2. Analysis and modification/design of a more complicated 2nd order system with a view to system performance and improvement.
3. You just use the data shown for your challenge group shown below
The systems that you will be analysing and modifying are mass-spring systems (containing a viscous dashpot) and so the modelling of such systems will involve developing Newton’s laws of motion. The analysis of the systems will require conversion of system models into different model types (transfer functions, state-space models etc). The engineering system within the challenge are basic, simplified models of a vehicle suspension system. A vehicle suspension system essentially acts as a low-pass filter; its purpose is to damp high frequency oscillations caused by a road surface to produce a more comfortable ride, and more importantly, to maintain vehicle stability. Two key parameters in maintaining vehicle comfort and stability are the spring stiffness constant k and the viscosity of the dashpot damper c; if these two parameters are not correct, the suspension system may respond too slowly to an uneven road surface leading to a loss of control of the vehicle. Analysis of natural frequency (ωn) and damping ratio (ζ) will be key in system design.
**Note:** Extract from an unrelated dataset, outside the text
1. clean TiN(100), reaction Mo(PhEt)2 → C16H19Mo* + H* (by C-H scission, on the surface's metal atoms; Mo(PhEt)2 = bis(ethylbenzene)molybdenum) at a full inhibitor layer of ethanol (bound by EtOH → C2H5O* + ½ H2; 6.7 per nm²), supercell area 1.78 nm², p_gas = 10 Pa: transition-state theory on rev-vdW-DF2//r2SCAN+rVV10 (remark: not checked against measurements; no saddle was found; the products lie above the transition state; with estimated vibrations) log10 of the reactive sticking probability at 250 °C -24.8
2. gas-phase SiH4 activation by RhCl(PF3) through oxidative addition to yield RhH(SiH3)Cl(PF3): transition-state theory with Eckart tunneling on ωB97M-V//ωB97X-D3(BJ) (remark: this method missed its lab check on rates; needs a change of spin, so may be far slower; may be far slower at low pressure; a path in another spin may be far faster) triplet-channel log_10(reaction probability per collision) at 100 °C and p → ∞ -12.3, triplet-channel log_10(reaction probability per collision) at 200 °C and p → ∞ -10.3, triplet-channel log_10(reaction probability per collision) at 300 °C and p → ∞ -9.1, triplet-channel log_10(reaction probability per collision) at 400 °C and p → ∞ -8.1
3. the gas-phase abstraction SnCl2 + SiH3 → SnCl + SiH3Cl: transition-state theory with Eckart tunneling on ωB97M-V//ωB97X-D3(BJ) (remark: overstated, as the saddle lies below the reactants) log10 of the per-collision reaction probability at 100 °C in the high-pressure limit -0.1, log10 of the per-collision reaction probability at 200 °C in the high-pressure limit -0.7, log10 of the per-collision reaction probability at 300 °C in the high-pressure limit -1.3, log10 of the per-collision reaction probability at 400 °C in the high-pressure limit -1.7
4. gas-phase silylation reaction AlCl3 + SiH2Cl2 → Al(SiHCl2)Cl2 + HCl: transition-state theory with Eckart tunneling on ωB97M-V//ωB97X-D3(BJ) (remark: not checked against measurements) log10 of the per-collision reaction probability at 100 °C in the high-pressure limit -29.1, log10 of the per-collision reaction probability at 200 °C in the high-pressure limit -24.0, log10 of the per-collision reaction probability at 300 °C in the high-pressure limit -20.7, log10 of the per-collision reaction probability at 400 °C in the high-pressure limit -18.3
5. bare Pt(111) surface, reaction H2 → H* + H*, supercell area 1.07 nm², p_gas = 10 Pa: transition-state theory on optB88-vdW//r2SCAN+rVV10 (remark: r2SCAN+rVV10 missed its lab check on barriers; its electronic state is in doubt; no saddle was found) log10 of the reactive sticking probability at 250 °C 0.0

Task 1: Development of system model & analysis of system characteristics
Consider the following basic model of a spring-dashpot shock absorber. For task 1, you will develop the deferential equation of motion and you will analyse the properties of the system without interference from a road surface. Once you have analysed the system dynamics and how spring stiffness and viscosity effect it, you will move on to see how the system behaves over a simulated road surface in task 2.
Note that u(t) represents the displacement of the car body, which
includes also the road unevenness y(t) – so the compression/extension of the
suspension is the relative displacement u(t) – y(t). Same principle applies to
velocities; the suspension responds to the relative velocity